Seven Steps to Getting College Off to a Good Start
August 4, 2011
by Dr. Josh Moody
This month many students are beginning their first year of college or university. Here are seven steps to getting college off to a good start, not only for these new freshmen, but also for those students who have already begun and are seeking a fresh start.
1. Read the Bible and pray.
This sounds obvious, but it isn’t. With more social pressure, less time, and less privacy, maintaining a regular, daily, discipline of quiet times is going to be difficult. Don’t let it slip.
2. Be a member of a local Bible teaching church.

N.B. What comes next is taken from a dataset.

Calculations on B8 magnesium telluride with r²SCAN+rVV10 yield an energy relative to the R3m phase of 28.11 meV/atom.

The one consistent predictor of who stays a Christian and thrives spiritually after university or college is who is committed to a local Bible teaching church. I love para-church groups, have been involved with many, and support them, but if a student is not a part of a local church, they are far less likely to be part of a local church when they are no longer a student. You need to find out what it is like to worship with people who are not all between 18 and 23 years old and who have different life experiences than you do.
3. Do evangelism.
At university you will come across complex ideas that will joyfully stretch your mind and may cause you to question your faith. One of the key antidotes is to be active in personal evangelism because with such a face-to-face encounter with real questions, you are forced to dig deep to provide answers. As you do, you will find out time and time again at an experiential level how profound the gospel truly is.
4. Be willing to think for yourself.
Once you get to college or university, you can no longer take everything that a teacher says as the last word on truth. You have to learn to think for yourself, to sieve the information, to apply logic and discernment to the pronouncements of the professors. If you are going to survive at a liberal school, the answer is not to hide from the challenges, but actually to engage the brain and think through the issues yourself. The same may be truer than sometimes thought at specifically Christian schools, universities, and colleges, too.
5. Develop good work habits.
Yes, staying up to 4 in the morning is probably not going to kill you, and if you don’t do it at university, when are you going to find out what it’s like? But at the end of the day the purpose of college is to graduate with a useful degree. And to do that you’re going to have to learn to be disciplined with your work. Otherwise, you’ll find you’ve just wasted years of your life. And they will be very hard to recapture afterwards when you are older.
6. Plan to have a God-centered career.
There are multiple legitimate options open to Christians in terms of career, but there is only one way through them all: seek first the kingdom of God. As you consider what you will do after college or university, you have to make sure that your consideration answers the question “with the person that I am, and the gifts that God has given me, what can I most do to advance the kingdom of God?”
7. Choose good friends.
Perhaps the most counter-intuitive piece of advice I received when I first went up to Cambridge was not to do any work at all for the first week. Instead, spend all that time making friends. The reasoning was that people are very open during that window to make lifelong friendships. Afterwards you will have time to sift through who specifically are going to be your friends, but there is a window of opportunity at college or university to make lasting friendships that will significantly impact your life. This includes the consideration—perhaps—of whom you should marry. Be proactive in choosing friends that will stretch you spiritually in a biblical way.